The following architectural patterns have been used to support the business scenarios and usage patterns outlined in this article:

  • Pattern 1: User login (authentication and authorization)
  • Pattern 2: Simple inquiry with secondary data views
  • Pattern 3: Inquiry with aggregated secondary data views
  • Pattern 4: Inquiry with service aggregation acquired from another vendor
  • Pattern 5: Inquiry with data updates to data sources
  • Pattern 6: Team collaboration

One pattern that is not explicitly covered in this article but is referenced in the sequence diagrams that follow is the pub / sub messaging between widgets. This low-level pattern is implemented within the Mashup Browser Runtime component to allow widgets to publish and subscribe to events to provide linkage between widgets. It is important to strive for fewer event types with common shared parameters rather than many events with unique parameters to minimize or eliminate cascading events among widgets (for example, event storms).
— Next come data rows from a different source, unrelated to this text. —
Relaxed structures from a DFT study of a free-standing (111) film of 5 cation layers cut from monoclinic (P21/c) HfO2; with 2 × (O replaced by NH) on each face per 49 Å² cell

They can include metastable forms, forms that only their symmetry keeps from distorting, and reference structures, such as a clean host or a free molecule. Many lattices were held, and may come from another functional. Learned potentials proposed many of the starting structures, and made any amorphous part.

A film (4 H, 20 Hf, 4 N and 36 O atoms), relaxed in r2SCAN+rVV10:
64
Lattice="7.2621 0 0 -3.1046 6.6914 0 0 0 29.6" pbc="T T F"
H -0.324 6.201 6.982
H -1.859 5.752 7.261
N -0.992 6.007 7.725
O 1.775 5.372 8.298
O -0.257 0.986 8.391
O 3.556 2.002 8.579
Hf 5.196 0.599 9.101
Hf 1.637 1.137 9.107
Hf -0.051 4.711 9.324
Hf 3.147 4.036 9.35
N 1.275 3.131 9.661
O 5.258 4.164 9.685
O 0.113 6.586 10.132
O 2.998 5.848 10.401
O 5.535 1.621 10.824
O 1.103 0.895 11.087
O 3.312 3.31 11.283
O -0.119 4.388 11.491
Hf 5.283 3.39 11.795
Hf 1.376 2.898 11.886
Hf 6.505 0.204 12.084
Hf -0.465 6.439 12.187
O -2.355 5.449 12.517
O 1.501 6.55 12.717
O -0.445 2.198 12.902
O 2.36 1.494 13.172
O 1.875 3.967 13.59
O 4.676 3.219 13.848
O -0.4 5.559 14.123
O 3.476 6.636 14.287
Hf -2.302 5.165 14.736
Hf 1.575 5.671 14.658
Hf 6.205 2.032 14.944
Hf 2.819 2.538 14.866
O 4.304 1.067 15.314
O 0.918 2.144 15.478
O 3.103 4.484 15.753
O -1.358 3.736 16.011
O -1.842 6.209 16.429
O 0.962 5.505 16.699
O 6.279 1.153 16.884
O 2.872 2.254 17.084
Hf 0.982 1.264 17.414
Hf 4.379 0.807 17.517
Hf -0.859 4.805 17.715
Hf 2.496 4.313 17.806
O 0.637 3.315 18.11
O 4.467 4.393 18.319
O 2.519 0.116 18.514
O 2.244 6.082 18.777
O 4.782 1.856 19.199
O 0.404 1.117 19.469
O 2.521 3.539 19.916
N -0.758 4.572 19.94
Hf 0.568 2.992 20.277
Hf 4.632 3.667 20.251
Hf 5.688 0.412 20.5
Hf -1.119 6.566 20.494
O 4.223 5.7 21.022
O 3.878 0.026 21.21
O 6.004 2.331 21.303
N 1.509 1.695 21.876
H 2.376 1.951 22.341
H 0.84 1.501 22.618

A film (4 H, 20 Hf, 4 N and 36 O atoms), relaxed in r2SCAN+rVV10:
64
Lattice="7.2621 0 0 -3.1046 6.6914 0 0 0 29.5" pbc="T T F"
H 1.692 5.337 7.024
H 3.591 2.134 7.21
O -1.182 6.01 7.948
N 1.797 5.353 8.039
O -0.295 1.234 8.214
N 3.495 2.031 8.227
Hf 5.224 0.663 8.923
Hf 1.612 1.033 8.862
Hf 3.209 4.065 9.202
Hf -0.106 4.837 9.156
O 1.291 3.198 9.583
O 5.245 4.095 9.615
O 0.18 6.635 10.042
O 3.015 5.883 10.205
O 5.511 1.616 10.699
O 1.097 0.928 10.905
O 3.285 3.3 11.12
O -0.121 4.391 11.337
Hf 5.281 3.391 11.649
Hf 1.368 2.904 11.756
Hf 6.501 0.213 11.926
Hf -0.466 6.451 12.042
O -2.36 5.459 12.364
O 1.505 6.538 12.575
O -0.447 2.199 12.76
O 2.35 1.498 13.031
O 1.865 3.961 13.453
O 4.665 3.224 13.711
O -0.404 5.564 13.98
O 3.474 6.639 14.142
Hf 1.572 5.674 14.515
Hf -2.305 5.171 14.589
Hf 2.817 2.539 14.73
Hf 6.2 2.033 14.802
O 4.299 1.067 15.171
O 0.913 2.144 15.338
O 3.097 4.487 15.612
O -1.362 3.739 15.868
O -1.849 6.21 16.287
O 0.957 5.508 16.558
O 6.273 1.155 16.742
O 2.868 2.256 16.942
Hf 0.976 1.265 17.273
Hf 4.374 0.808 17.377
Hf -0.864 4.807 17.572
Hf 2.49 4.315 17.666
O 0.632 3.316 17.968
O 4.461 4.394 18.177
O 2.513 0.118 18.373
O 2.239 6.084 18.637
O 4.774 1.856 19.06
O 0.398 1.118 19.327
O 2.516 3.541 19.776
N -0.764 4.573 19.798
Hf 0.563 2.993 20.135
Hf 4.627 3.669 20.11
Hf 5.682 0.413 20.36
Hf -1.125 6.567 20.353
O 4.218 5.702 20.883
O 3.873 0.026 21.071
O 5.999 2.332 21.16
N 1.503 1.697 21.735
H 2.369 1.953 22.2
H 0.833 1.502 22.476

A film (4 H, 20 Hf, 4 N and 36 O atoms), relaxed in r2SCAN+rVV10:
64
Lattice="7.2621 0 0 -3.1046 6.6914 0 0 0 29.3" pbc="T T F"
H -0.207 0.545 6.978
H -0.484 2.095 7.332
O -1.199 6.059 7.733
N -0.337 1.182 7.766
O 1.76 5.345 8.012
O 3.506 2.069 8.252
Hf 1.784 1.054 8.787
Hf 5.02 0.572 8.893
Hf -0.146 4.85 8.954
Hf 3.172 4.091 9.057
O 1.265 3.164 9.345
O 5.212 4.088 9.419
N 0.151 6.624 9.871
O 3.114 5.928 10.022
O 5.543 1.636 10.517
O 1.066 0.971 10.773
O 3.25 3.354 10.962
O -0.145 4.347 11.167
Hf 5.266 3.401 11.492
Hf 1.345 2.91 11.611
Hf 6.524 0.226 11.787
Hf -0.466 6.447 11.872
O -2.36 5.457 12.203
O 1.52 6.53 12.411
O -0.465 2.199 12.618
O 2.356 1.502 12.87
O 1.85 3.953 13.306
O 4.657 3.227 13.55
O -0.399 5.546 13.827
O 3.482 6.638 13.991
Hf -2.299 5.169 14.437
Hf 1.572 5.673 14.358
Hf 2.813 2.536 14.573
Hf 6.195 2.033 14.655
O 4.298 1.064 15.015
O 0.91 2.14 15.185
O 3.096 4.485 15.455
O -1.371 3.733 15.719
O -1.845 6.209 16.133
O 0.956 5.505 16.403
O 6.272 1.148 16.59
O 2.867 2.253 16.787
Hf 0.975 1.263 17.119
Hf 4.371 0.805 17.222
Hf -0.865 4.805 17.42
Hf 2.489 4.313 17.508
O 0.63 3.314 17.814
O 4.459 4.396 18.023
O 2.512 0.117 18.219
O 2.235 6.08 18.484
O 4.775 1.855 18.902
O 0.396 1.116 19.173
O 2.515 3.537 19.62
N -0.765 4.572 19.644
Hf 0.561 2.992 19.981
Hf 4.625 3.667 19.954
Hf 5.68 0.412 20.204
Hf -1.127 6.566 20.199
O 4.215 5.7 20.726
O 3.871 0.027 20.915
O 5.997 2.331 21.005
N 1.501 1.695 21.58
H 2.368 1.951 22.044
H 0.832 1.502 22.322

It’s also advantageous to develop detailed sequence diagrams of event flows between widgets to optimize an event’s use and posting of common data.

Pattern 1: Login (authentication and authorization)

As the entry point for mashup applications, the mashup server is responsible for the authentication and authorization of each user. This step can be done either directly by the mashup server or the infrastructure on which the Mashup Server is deployed as shown in figure 6. For Lotus Mashups, the Virtual Member Management (VMM) component of IBM WebSphere Application Server can be used to define users and groups of users in a VMM database. Similarly, the local operating system registry, LDAP directories, or custom user registries supported by WebSphere Application Server can also be leveraged for authentications and authorization by Lotus Mashups.

Figure 6. Pattern 1 sequence diagram
Pattern 1 sequence diagram

If multiple user registries need to be leveraged to secure the mashup application, the federated repositories functionality of WebSphere Application Server can be used to take advantage of the user and group management capabilities.

In addition to securing access to the mashup application itself, specific data sources or services used by the mashup application can have controlled access. When a mashup application integrates protected data sources or services acquired from another vendor, credentials are required to access these systems. To avoid having to authenticate the user for each data source, single sign-on techniques can be leveraged. For WebSphere Application Server , a security token (LTPA token) is generated during the initial authentication and returned to the browser and used for follow-on widget requests to server-side data sources and services. The LTPA token enables WebSphere Application Server to perform authorization for the users in controlling access to any Web resource (for example, RSS, Atom, Servlet, REST service, or Web service) protected by WebSphere Application Server.

For cases where a data source or service is outside a WebSphere Application Server security domain, the security credentials (for example, user ID and password) can be captured in the Mashup Hub by registering an existing feed or by creating a new feed for non-syndication data sources. In both cases, metadata is created for the feeds that includes the necessary credentials. When a widget in a mashup application invokes the feed through the Mashup Hub, the proper credentials are added to the request, allowing authentication and authorization to be performed by the back-end systems hosting the data source or service. This level of security is illustrated later in other pattern diagrams.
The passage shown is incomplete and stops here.